#### Your task
Search the entries for the line containing "Co 3.323 3.173 7.998". Repeat it, then every line after it, exactly through the final line.

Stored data
*** Block opens ***
Relaxed structures: Hf2ZrNbN4

In Hf2ZrNbN4, one N atom in 16 (next to 4 Hf, 1 Nb and 1 Zr) was replaced by F or Cl. All runs used one cell of 32 atoms, in which the atoms and the lattice relaxed.

F substituting for N (next to 4 Hf, 1 Nb and 1 Zr) in Hf2ZrNbN4 (Cmmm), 1 in 16, relaxed in PBEsol:
{"group": "Fmm2", "cell": {"a": 6.373, "b": 12.697, "c": 18.019}, "sites": [["F", "4a", 0, 0, 0.127], ["Hf", "16e", 0.2315, 0.1325, 0.6242], ["Hf", "16e", 0.2474, 0.1254, 0.3741], ["N", "4a", 0, 0, 0.3797], ["N", "4a", 0, 0, 0.6247], ["N", "4a", 0, 0, 0.8731], ["N", "8c", 0, 0.244, 0.125], ["N", "8c", 0, 0.2488, 0.8761], ["N", "16e", 0.2438, 0.1257, 0.9995], ["N", "16e", 0.2474, 0.1231, 0.2488], ["Nb", "4a", 0, 0, 0.2631], ["Nb", "4a", 0, 0, 0.7487], ["Nb", "8c", 0, 0.2449, 0.5014], ["Zr", "4a", 0, 0, 0.5001], ["Zr", "4a", 0, 0, 0.9921], ["Zr", "8c", 0, 0.25, 0.7502]]}

F substituting for N (next to 4 Hf, 1 Nb and 1 Zr) in Hf2ZrNbN4 (Cmmm), 1 in 16, relaxed in r2SCAN:
{"group": "Fmm2", "cell": {"a": 6.42, "b": 12.77, "c": 18.146}, "sites": [["F", "4a", 0, 0, 0.1282], ["Hf", "16e", 0.2294, 0.1333, 0.6235], ["Hf", "16e", 0.2461, 0.1247, 0.3733], ["N", "4a", 0, 0, 0.3817], ["N", "4a", 0, 0, 0.6247], ["N", "4a", 0, 0, 0.8747], ["N", "8c", 0, 0.2418, 0.1262], ["N", "8c", 0, 0.2485, 0.8759], ["N", "16e", 0.2409, 0.1249, 0.9988], ["N", "16e", 0.2469, 0.1242, 0.2481], ["Nb", "4a", 0, 0, 0.2638], ["Nb", "4a", 0, 0, 0.7498], ["Nb", "8c", 0, 0.2418, 0.5032], ["Zr", "4a", 0, 0, 0.5004], ["Zr", "4a", 0, 0, 0.9922], ["Zr", "8c", 0, 0.2498, 0.7499]]}

Cl substituting for N (next to 4 Hf, 1 Nb and 1 Zr) in Hf2ZrNbN4 (Cmmm), 1 in 16, relaxed in PBEsol:
{"group": "Fmm2", "cell": {"a": 6.419, "b": 12.772, "c": 18.117}, "sites": [["Cl", "4a", 0, 0, 0.131], ["Hf", "16e", 0.2252, 0.1354, 0.6225], ["Hf", "16e", 0.2467, 0.1252, 0.374], ["N", "4a", 0, 0, 0.3823], ["N", "4a", 0, 0, 0.6249], ["N", "4a", 0, 0, 0.872], ["N", "8c", 0, 0.2391, 0.1256], ["N", "8c", 0, 0.2487, 0.8761], ["N", "16e", 0.2446, 0.1263, 0.9985], ["N", "16e", 0.2495, 0.1238, 0.749], ["Nb", "4a", 0, 0, 0.266], ["Nb", "4a", 0, 0, 0.7503], ["Nb", "8c", 0, 0.2448, 0.502], ["Zr", "4a", 0, 0, 0.4999], ["Zr", "4a", 0, 0, 0.9897], ["Zr", "8c", 0, 0.248, 0.2501]]}

Cl substituting for N (next to 4 Hf, 1 Nb and 1 Zr) in Hf2ZrNbN4 (Cmmm), 1 in 16, relaxed in r2SCAN:
{"group": "Fmm2", "cell": {"a": 6.467, "b": 12.852, "c": 18.281}, "sites": [["Cl", "4a", 0, 0, 0.131], ["Hf", "16e", 0.223, 0.1366, 0.6213], ["Hf", "16e", 0.2458, 0.1241, 0.3732], ["N", "4a", 0, 0, 0.3842], ["N", "4a", 0, 0, 0.6247], ["N", "4a", 0, 0, 0.8735], ["N", "8c", 0, 0.237, 0.1275], ["N", "8c", 0, 0.2487, 0.8757], ["N", "16e", 0.2422, 0.1252, 0.9978], ["N", "16e", 0.2482, 0.1252, 0.7487], ["Nb", "4a", 0, 0, 0.2668], ["Nb", "4a", 0, 0, 0.7528], ["Nb", "8c", 0, 0.2424, 0.5045], ["Zr", "4a", 0, 0, 0.5], ["Zr", "4a", 0, 0, 0.9886], ["Zr", "8c", 0, 0.2471, 0.2497]]}

Relaxed structures: MgO

In MgO, a fraction x of the Mg atoms was replaced by Cd. Every composition used one cell of 8 atoms with 4 of these sites, and the atoms and the lattice relaxed.

Mg3CdO4 (Pm-3m), relaxed in r2SCAN (VASP):
{"group": "Pm-3m", "cell": {"a": 4.393}, "sites": [["Cd", "1a", 0, 0, 0], ["Mg", "3c", 0, 0.5, 0.5], ["O", "1b", 0.5, 0.5, 0.5], ["O", "3d", 0, 0, 0.5]]}

Mg3CdO4 (Pm-3m), relaxed in revTPSS (VASP):
{"group": "Pm-3m", "cell": {"a": 4.418}, "sites": [["Cd", "1a", 0, 0, 0], ["Mg", "3c", 0, 0.5, 0.5], ["O", "1b", 0.5, 0.5, 0.5], ["O", "3d", 0, 0, 0.5]]}

MgCdO2 (P4/mmm), relaxed in revTPSS (VASP):
{"group": "P4/mmm", "cell": {"a": 3.217, "c": 4.551}, "sites": [["Cd", "1a", 0, 0, 0], ["Mg", "1d", 0.5, 0.5, 0.5], ["O", "1b", 0, 0, 0.5], ["O", "1c", 0.5, 0.5, 0]]}

MgCd3O4 (Pm-3m), unstable to distortion according to a learned potential, relaxed in r2SCAN (VASP):
{"group": "Pm-3m", "cell": {"a": 4.639}, "sites": [["Cd", "3d", 0, 0, 0.5], ["Mg", "1b", 0.5, 0.5, 0.5], ["O", "1a", 0, 0, 0], ["O", "3c", 0, 0.5, 0.5]]}

MgCd3O4 (Pm-3m), unstable to distortion according to a learned potential, relaxed in PBE (Quantum ESPRESSO):
{"group": "Pm-3m", "cell": {"a": 4.676}, "sites": [["Cd", "3d", 0, 0, 0.5], ["Mg", "1b", 0.5, 0.5, 0.5], ["O", "1a", 0, 0, 0], ["O", "3c", 0, 0.5, 0.5]]}

MgCd3O4 (Pm-3m), unstable to distortion according to a learned potential, relaxed in revTPSS (VASP):
{"group": "Pm-3m", "cell": {"a": 4.65}, "sites": [["Cd", "3d", 0, 0, 0.5], ["Mg", "1b", 0.5, 0.5, 0.5], ["O", "1a", 0, 0, 0], ["O", "3c", 0, 0.5, 0.5]]}
Relaxed crystal structures

CeFe4B4 (P42/n), relaxed in r2SCAN:
{"group": "P4_2/n", "origin": 2, "cell": {"a": 7.041, "c": 3.839}, "sites": [["Ce", "2b", 0.25, 0.25, 0.75], ["Fe", "8g", 0.8824, 0.1334, 0.1423], ["B", "8g", 0.916, 0.0492, 0.6429]]}

CeFe2B6 (Immm), relaxed in r2SCAN:
{"group": "Immm", "cell": {"a": 3.074, "b": 6.407, "c": 8.291}, "sites": [["Ce", "2a", 0, 0, 0], ["Fe", "4j", 0.5, 0, 0.3443], ["B", "8l", 0, 0.2367, 0.3041], ["B", "4h", 0, 0.1425, 0.5]]}

CeCrFeB6 (Imm2), relaxed in r2SCAN:
{"group": "Imm2", "cell": {"a": 3.08, "b": 6.436, "c": 8.291}, "sites": [["Ce", "2a", 0, 0, 0], ["Fe", "2b", 0.5, 0, 0.3465], ["Cr", "2b", 0.5, 0, 0.6594], ["B", "4d", 0, 0.236, 0.3056], ["B", "4d", 0, 0.2383, 0.6973], ["B", "4d", 0, 0.1414, 0.5013]]}

CeCrFeB6 (Imm2), no spin, relaxed in r2SCAN:
{"group": "Imm2", "cell": {"a": 3.106, "b": 6.353, "c": 8.239}, "sites": [["Ce", "2a", 0, 0, 0], ["Fe", "2b", 0.5, 0, 0.3496], ["Cr", "2b", 0.5, 0, 0.6594], ["B", "4d", 0, 0.2302, 0.3041], ["B", "4d", 0, 0.2417, 0.6982], ["B", "4d", 0, 0.1406, 0.5012]]}

CeReFeB6 (Imm2), relaxed in r2SCAN:
{"group": "Imm2", "cell": {"a": 3.149, "b": 6.474, "c": 8.398}, "sites": [["Ce", "2a", 0, 0, 0], ["Fe", "2b", 0.5, 0, 0.3443], ["Re", "2b", 0.5, 0, 0.6616], ["B", "4d", 0, 0.2236, 0.3053], ["B", "4d", 0, 0.2532, 0.6939], ["B", "4d", 0, 0.1453, 0.4991]]}

CeWFeB6 (Imm2), relaxed in r2SCAN:
{"group": "Imm2", "cell": {"a": 3.145, "b": 6.638, "c": 8.441}, "sites": [["Ce", "2a", 0, 0, 0], ["Fe", "2b", 0.5, 0, 0.3428], ["W", "2b", 0.5, 0, 0.6595], ["B", "4d", 0, 0.2276, 0.3042], ["B", "4d", 0, 0.2485, 0.6929], ["B", "4d", 0, 0.1443, 0.4969]]}

CeWFeB6 (Imm2), no spin, relaxed in r2SCAN:
{"group": "Imm2", "cell": {"a": 3.171, "b": 6.543, "c": 8.39}, "sites": [["Ce", "2a", 0, 0, 0], ["Fe", "2b", 0.5, 0, 0.3487], ["W", "2b", 0.5, 0, 0.6616], ["B", "4d", 0, 0.2198, 0.3038], ["B", "4d", 0, 0.2524, 0.6956], ["B", "4d", 0, 0.1433, 0.4981]]}

CeReFeB6 (Pmmm), relaxed in r2SCAN:
{"group": "Pmmm", "cell": {"a": 3.14, "b": 6.499, "c": 8.398}, "sites": [["Ce", "1a", 0, 0, 0], ["Ce", "1h", 0.5, 0.5, 0.5], ["Fe", "2s", 0.5, 0, 0.3457], ["Re", "2r", 0, 0.5, 0.1622], ["B", "4u", 0, 0.225, 0.3091], ["B", "4v", 0.5, 0.2471, 0.1981], ["B", "2n", 0, 0.1359, 0.5], ["B", "2o", 0.5, 0.3395, 0]]}

Ce2FeReN6 (P21/c), relaxed in r2SCAN:
{"group": "P2_1/n", "cell": {"a": 5.405, "b": 5.48, "c": 7.624, "beta": 90.09}, "sites": [["Ce", "4e", 0.9956, 0.0434, 0.2488], ["Fe", "2c", 0.5, 0, 0.5], ["Re", "2b", 0.5, 0, 0], ["N", "4e", 0.0727, 0.4832, 0.248], ["N", "4e", 0.7015, 0.3005, 0.0386], ["N", "4e", 0.7002, 0.2978, 0.4618]]}

CeTcFeB6 (Imm2), relaxed in r2SCAN:
{"group": "Imm2", "cell": {"a": 3.145, "b": 6.467, "c": 8.379}, "sites": [["Ce", "2a", 0, 0, 0], ["Fe", "2b", 0.5, 0, 0.3437], ["Tc", "2b", 0.5, 0, 0.6618], ["B", "4d", 0, 0.2236, 0.3051], ["B", "4d", 0, 0.2527, 0.6943], ["B", "4d", 0, 0.144, 0.4991]]}

CeFeRuB6 (Imm2), relaxed in r2SCAN:
{"group": "Imm2", "cell": {"a": 3.218, "b": 6.333, "c": 8.34}, "sites": [["Ce", "2a", 0, 0, 0], ["Fe", "2b", 0.5, 0, 0.3437], ["Ru", "2b", 0.5, 0, 0.6598], ["B", "4d", 0, 0.2251, 0.3072], ["B", "4d", 0, 0.2482, 0.6968], ["B", "4d", 0, 0.1444, 0.5015]]}

CeFeCoB6 (Imm2), relaxed in r2SCAN:
{"group": "Imm2", "cell": {"a": 3.108, "b": 6.311, "c": 8.264}, "sites": [["Ce", "2a", 0, 0, 0], ["Fe", "2b", 0.5, 0, 0.3428], ["Co", "2b", 0.5, 0, 0.6535], ["B", "4d", 0, 0.2402, 0.3039], ["B", "4d", 0, 0.2332, 0.6959], ["B", "4d", 0, 0.1427, 0.4998]]}
Relaxed surfaces of MnCo5Ga2 (I4/mmm)

Miller indices refer to the conventional cell with roughly a = 4.1 Å, c = 11.4 Å. A slab's termination, or an adsorbate's site, needn't be the most stable one. Unless it was free, the lattice is the bulk crystal's, which may come from another functional.

A (215) slab (40 Co, 16 Ga and 8 Mn atoms, net moment 88.2 μB), relaxed in r2SCAN with the first 24 atoms held:
64
Lattice="8.5411 0 0 -3.7087 7.6939 0 0 0 25.4418" pbc="T T F"
Co 0 5.365 10.675
Co 2.349 6.035 10.825
Ga 4.76 6.667 11.034
Co -1.382 7.306 11.232
Mn 4.675 0.282 11.382
Co 7.024 0.953 11.532
Ga 0.882 1.592 11.73
Co 3.293 2.223 11.939
Co 5.642 2.894 12.089
Co -0.55 3.564 12.239
Ga 1.86 4.196 12.448
Co 4.259 4.835 12.646
Mn -1.933 5.506 12.796
Co 0.416 6.176 12.946
Ga 2.815 6.815 13.144
Co -3.315 7.447 13.353
Co 2.742 0.423 13.503
Co 5.091 1.094 13.653
Ga 7.502 1.726 13.862
Co 1.36 2.365 14.06
Mn 3.709 3.035 14.21
Co 6.058 3.706 14.36
Ga -0.084 4.345 14.558
Co 2.326 4.976 14.767
Mn 8.502 0.043 7.142
Ga 4.935 1.129 7.449
Co 2.488 0.835 7.522
Co 7.168 2.017 7.762
Co 0.95 2.61 8.012
Co 3.323 3.173 7.998
Ga 5.685 3.937 8.156
Co -0.445 4.516 8.419
Mn 1.943 5.275 8.411
Co 4.305 5.886 8.772
Ga -1.85 6.49 8.811
Co 0.499 7.157 9.101
Co 6.585 0.113 9.172
Co 0.429 0.77 9.412
Ga 2.842 1.455 9.744
Co 5.22 2.09 9.842
Mn -0.961 2.746 9.986
Co 1.405 3.476 10.134
Ga 3.793 4.068 10.315
Co 6.194 4.695 10.546
Co 4.684 5.628 14.945
Co -1.5 6.31 15.058
Ga 0.884 6.954 15.289
Co 3.282 7.535 15.451
Mn 0.8 0.565 15.611
Co 3.142 1.226 15.73
Ga 5.538 1.848 15.86
Co -0.552 2.559 16.342
Co 1.805 3.194 16.348
Co 4.176 3.844 16.51
Ga -2.021 4.521 16.79
Co 0.349 5.1 16.834
Mn 2.723 5.756 17.175
Co 5.131 6.486 17.183
Co 5.071 0.17 17.546
Ga -1.004 7.136 17.465
Co 7.42 0.611 17.561
Co 1.141 1.38 17.803
Ga 3.457 2.122 18.116
Co 5.933 2.493 18.082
*** Block closes ***
#### Task result
Co 3.323 3.173 7.998
Ga 5.685 3.937 8.156
Co -0.445 4.516 8.419
Mn 1.943 5.275 8.411
Co 4.305 5.886 8.772
Ga -1.85 6.49 8.811
Co 0.499 7.157 9.101
Co 6.585 0.113 9.172
Co 0.429 0.77 9.412
Ga 2.842 1.455 9.744
Co 5.22 2.09 9.842
Mn -0.961 2.746 9.986
Co 1.405 3.476 10.134
Ga 3.793 4.068 10.315
Co 6.194 4.695 10.546
Co 4.684 5.628 14.945
Co -1.5 6.31 15.058
Ga 0.884 6.954 15.289
Co 3.282 7.535 15.451
Mn 0.8 0.565 15.611
Co 3.142 1.226 15.73
Ga 5.538 1.848 15.86
Co -0.552 2.559 16.342
Co 1.805 3.194 16.348
Co 4.176 3.844 16.51
Ga -2.021 4.521 16.79
Co 0.349 5.1 16.834
Mn 2.723 5.756 17.175
Co 5.131 6.486 17.183
Co 5.071 0.17 17.546
Ga -1.004 7.136 17.465
Co 7.42 0.611 17.561
Co 1.141 1.38 17.803
Ga 3.457 2.122 18.116
Co 5.933 2.493 18.082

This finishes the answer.